Apple announced last week it could begin a $100 billion capital return program for shareholders through increased dividends and stock buybacks. Monday, the company has filed paperwork with the SEC and looks to be working with investment firms for its debt offering. Interestingly though, Apple will not do so with its own $145 billion cash on hand. Instead the Cupertino-based company is looking to borrow $100 billion by issuing bonds.

Analysts suspect that Apple has just $45 billion, of the $145 billion, available in U.S. While the company could repatriate foreign funds back in to the U.S. it would have to do so at a very high tax rate and considering the weak Dollar, Apple would be better off to sit on those funds for awhile.

While Apple failed to receive a Triple A rating from debt agencies, many analysts expect Apple to garner cheaper rates than Microsoft (a solidly Triple A rated company). These low rates make it a great opportunity for Apple to borrow at this time.

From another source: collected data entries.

LiCo6Ge6 (#191) by r²SCAN => E_form -0.12 eV atom⁻¹
ordered MgSe0.5S0.5 (#115) by G₀W₀@r2SCAN (with r2SCAN's spin-orbit coupling added) => calculated lowest direct G₀W₀ quasiparticle gap including SOC 4.81 eV, calculated minimum direct gap minus fundamental gap from G0W0 with spin-orbit coupling 0.00 eV
Dy2SiO5 (#15), gap: HSE06, wavelength: 589, thickness: 500 by r2SCAN with independent particles and HSE06's gap, at 589 nm (remark: 4f levels left out) => refractive index n at 589 nm (below the direct band gap) 1.80, double refraction at 589 nm (if that is longer than the direct-gap wavelength) 0.025
Ba3GaN3 (#176) by HSE => calculated smallest direct gap 1.32 eV, D_calc 5.43 g/cm³, energy above the convex hull of competing phases 7 meV per atom
Lu2O2(O2) (#12) by HSE => calculated band gap 5.93 eV
Ti3GaN (Cmcm) by r2SCAN with the coupling to phonons => r2SCAN electronic specific heat coefficient γ, including any spin-orbit correction 9.13 mJ/(mol K²)
HgGa4Sb4Te (#160) by r2SCAN+rVV10 => incompressibility 53 GPa
TbHBr2 (#194) by DD-r2SCANH (remark: 4f levels left out) => calculated band gap 5.73 eV
Sr2P2Se6 (#14), temperature: 300, mass of: Sr, mass: 118.7 by Boltzmann equation in r2SCAN+rVV10, with Sr's mass set to 118.7 => directionally averaged κL at room temperature from the r2SCAN phonon BTE with one element's mass altered 1.24 W m-1 K-1, largest principal value of the r2SCAN BTE lattice thermal conductivity tensor at room temperature with the mass of one element artificially altered 1.46 W m-1 K-1, minimum over directions of the lattice thermal conductivity κl at room temperature from r2SCAN Boltzmann transport with mass substitution on one element 1.12 W m-1 K-1, r2SCAN-BTE phonon thermal conductivity anisotropy factor (highest/lowest direction) at room temperature after changing the atomic mass of one element 1.30, κ_lat (avg., isotopically pure, 300 K, r2SCAN-BTE, mass of one element modified) 1.24 W m-1 K-1, mean relative phonon linewidth at room temperature (BTE, r2SCAN, one element's mass changed) 1.88 %
CuHgSe2 (#122) by HSE => volume 24.5 Å^3/atom
CaGa (#63), (010) face by r2SCAN+rVV10 => E_surf 0.63 J m-2
MnInAlS4 (#82) by r2SCAN+rVV10 => calculated Kane energy parameter of the lowest vertical band-to-band transition 1.10 eV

Many industry observers, Apple CEO Tim Cook included, have stated this action, as well as declining revenues, reflect signs of a changing Apple.  Some analysts go as far as to state that Apple is now entering the maturation phase, and while the company will be profitable in the near future, the massive growth rates it has seen in the past five years are likely long gone. Cook though stated recently on the company’s quarterly earnings call that Apple is “hard at work on some amazing new hardware, software and services we can’t wait to introduce this fall and throughout 2014.”

Most analysts have been predicting Apple’s maturation phase for years now, its just that Apple has carved new market segments (e.g., iPods, digital distribution, iPhone, iPad) to prolong growth and buck traditional financial cycles. Are market patterns finally catching up to Apple or will the company announce new and exciting products to reinvigorate its line-up this fall?